Published on September 6, 2019 by oz. staff

Indigenous leaders from across Canada gathered in Vancouver this week to discuss legal weed.

The Assembly of First Nations (AFN) National Cannabis Summit at The Westin Bayshore Hotel opened dialogue on key cannabis issues among First Nations, government officials and academics — including the legalities of opening stores independent of The Cannabis Act.

Delegates discussed safety, health, social and economic development, as well as raising awareness.

The regional chief of the BC AFN, Terry Teegee, says views on cannabis differ widely within the indigenous community — with some “dead set against it.”

Teegee told the conference cannabis could boost First Nations communities hurt by a downturn in the province’s forest industry.

“A lot of the communities are tired of living in poverty,” he said at the summit Wednesday. “It’s an opportunity for your community to assert your jurisdiction, assert your self-determination. We want to be a part of the community.”

In the Okanagan, Indigenous Bloom is making a name for itself—operating in Lake Country, Vernon and Penticton. It also has retail stores in Chilliwack and Williams Lake.

When the store first opened in Lake Country, Shxwhá:y Village Chief Robert Gladstone told the oz. cannabis is in line with his community’s values.

The stores don’t have provincial licences.

“We want to work together in a way that’s respectful of all levels of government,” Gladstone said.

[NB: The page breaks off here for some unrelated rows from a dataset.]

According to r²SCAN, the hydrogen interstitial adjacent to a substitutional boron atom in diamond cubic Si (space group Fd-3m, no. 227) (0 charge state, C_3v configuration) has a H-B bond distance at the defect in the 64-site cell with one k-point of 1.338 Å and a total spin magnetic moment of 0 μB.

Simulation summary

r2SCAN+rVV10 gives the SnGe7Te8 (11-20) surface (space group No. 160) (terminated by a half-occupied layer of Ge4Te4, with SnGe3Te4 beneath) a shift of the outer Te atoms toward the vacuum, relative to the slab midplane of 0.00 Å and a shift of the outer Ge atoms toward the vacuum, relative to the slab midplane of -0.36 Å.
r2SCAN+U gives the Sr2La2Cr3MoO12 (001) surface (space group No. 12) (terminated by a half-occupied layer of Cr, with O beneath) a shift of the outer Cr atoms toward the vacuum, relative to the slab midplane of -0.42 Å.
r2SCAN+rVV10 predicts that the Cs2PdBi2 (130) surface (space group No. 63) (Cs-terminated, with a half-occupied layer of Bi and Cs beneath) has a shift of the outer Cs atoms toward the vacuum, relative to the slab midplane of 0.29 Å.
r²SCAN gives the (201) surface of Li2MgBr4 (space group Cmmm) (ending in Li2MgBr4 over Li2MgBr4) a shift of the outer Mg atoms toward the vacuum, relative to the slab midplane of -0.24 Å and a shift of the outer Li atoms toward the vacuum, relative to the slab midplane of -0.16 Å.
r²SCAN predicts that the (10-11) surface plane of potassium hexahydroxoplumbate(IV) (space group No. 148) (H-terminated, with O beneath) has a shift of the outer H atoms toward the vacuum, relative to the slab midplane of 0.12 Å.
r²SCAN predicts that the TiAuIn (110) surface (space group No. 216) (TiAuIn-terminated, with TiAuIn beneath) has a shift of the outer Ti atoms toward the vacuum, relative to the slab midplane of -0.12 Å, a shift of the outer Au atoms toward the vacuum, relative to the slab midplane of -0.06 Å and a shift of the outer In atoms toward the vacuum, relative to the slab midplane of 0.01 Å.
r²SCAN gives the (001) surface of LaNiRuB2 (space group I-4m2) (ending in half a plane of La over B) a shift of the outer La atoms toward the vacuum, relative to the slab midplane of -0.35 Å.
r²SCAN predicts that the K3(CO3)F (0001) surface (space group No. 167) (terminated by a half-occupied layer of F, with K3CO3 beneath) has a shift of the outer F atoms toward the vacuum, relative to the slab midplane of -0.21 Å.
r²SCAN predicts that the tantalum monohydride (111) surface (space group No. 66) (H-terminated, with 2 Ta beneath) has a shift of the outer H atoms toward the vacuum, relative to the slab midplane of 0.13 Å.
r²SCAN gives the (100) surface of MgS (space group F-43m) (ending in half a plane of Mg over S) a shift of the outer Mg atoms toward the vacuum, relative to the slab midplane of -0.94 Å.
r2SCAN+rVV10 gives the beryllium hypophosphite (104) surface (space group No. 92) (H-terminated, with H4O beneath) a shift of the outer H atoms toward the vacuum, relative to the slab midplane of -0.15 Å.
r2SCAN+rVV10 predicts that the Ba4Fe3Se10 (010) surface (space group No. 14) (Se-terminated, with a half-occupied layer of Fe, Se, Se, Ba, Ba and Fe beneath) has a shift of the outer Se atoms toward the vacuum, relative to the slab midplane of -0.12 Å.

One of this week’s weed summit workshops discussed the legal and political arguments available to First Nations who are asserting jurisdiction over cannabis.

According to the online program: “Share practical experiences working with First Nations who have chosen to exercise their self-governing authority over the cultivation, processing, and sale of cannabis outside of the federally regulated cannabis regime”

Another workshop focused on operating within the federal laws.

First Nations chiefs, band reps in the health, economic, legal and social development sectors, indigenous cannabis entrepreneurs, academics and government officials attended.